WHAT YOU ARE ASKED TO DO.
Check statements (a), (b) and (c) against the pull request text on perfdata flock failures, answering yes if the text agrees and no if it does not, and quote the deciding words exactly for each. (a) A JVM that is starting up creates its own file first and scans the hsperfdata directory afterward. (b) The cleanup sweep now looks at when a file was modified. (c) When create_sharedmem_file() loses the initial flock with EWOULDBLOCK, it now gives up without another try.

READING TEXT.
▽

8380103: Perfdata shared memory file flock failures by caspernorrbin · Pull Request #30537 · openjdk/jdk

caspernorrbin · 2026-04-01T13:01:16Z

Hi everyone,

The existing posix hsperfdata logic has a potential race between stale-file cleanup and new file creation. During startup, a JVM first scans the hsperfdata directory and cleans up old files before creating its own file. While one JVM is scanning the directory and probing pid files to decide whether they are stale, another JVM may already have created its own file but not yet acquired the flock on it. Because ownership is established with an open followed by a flock, the cleanup path can briefly win that race on a freshly created file and cause the creating JVM to fail its own flock. The same locking protocol is also used to distinguish stale files from live JVMs in other pid namespaces when multiple containers share the same /tmp.

To reduce this race window, I have made the cleanup path more conservative with file removals, and the startup path more tolerant of collisions. The cleanup sweep now checks file modification time and avoids touching files that were recently modified, so we do not try to flock and remove files that are likely still in use or have just been created. In addition, if create_sharedmem_file() loses the initial flock with EWOULDBLOCK, it now retries a small number of times with a short delay before giving up, which gives a concurrent cleanup JVM time to release the lock.

△

RECORDS.
▽

Relaxed surfaces of VWO4 (Pbcn)

Miller indices refer to the conventional cell with roughly a = 4.6 Å, b = 12.0 Å, c = 4.9 Å. A slab's termination, or an adsorbate's site, needn't be the most stable one. Unless it was free, the lattice is the bulk crystal's, which may come from another functional.

A (001) slab (32 O, 8 V and 8 W atoms), relaxed in r2SCAN:
48
Lattice="4.5082 0 0 0 11.4876 0 0 0 23.8217" pbc="T T F"
O 0.195 2.585 7.096
O 2.062 8.327 7.095
O 1.009 5.196 7.478
O 1.245 10.939 7.475
V 0.029 0.902 8.183
V 2.225 6.646 8.185
W 0.113 3.904 8.318
W 2.142 9.648 8.315
O 3.232 5.009 8.875
O 3.53 10.753 8.873
O 3.342 2.273 9.161
O 3.421 8.017 9.161
O 1.144 3.575 9.807
O 1.113 9.319 9.805
O 1.092 0.778 9.873
O 1.164 6.522 9.875
W 2.281 2.011 10.687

△

RESPONSE FOR THIS EXERCISE.
(a) No: "a JVM first scans the hsperfdata directory and cleans up old files before creating its own file"
(b) Yes: "The cleanup sweep now checks file modification time"
(c) No: "it now retries a small number of times with a short delay before giving up"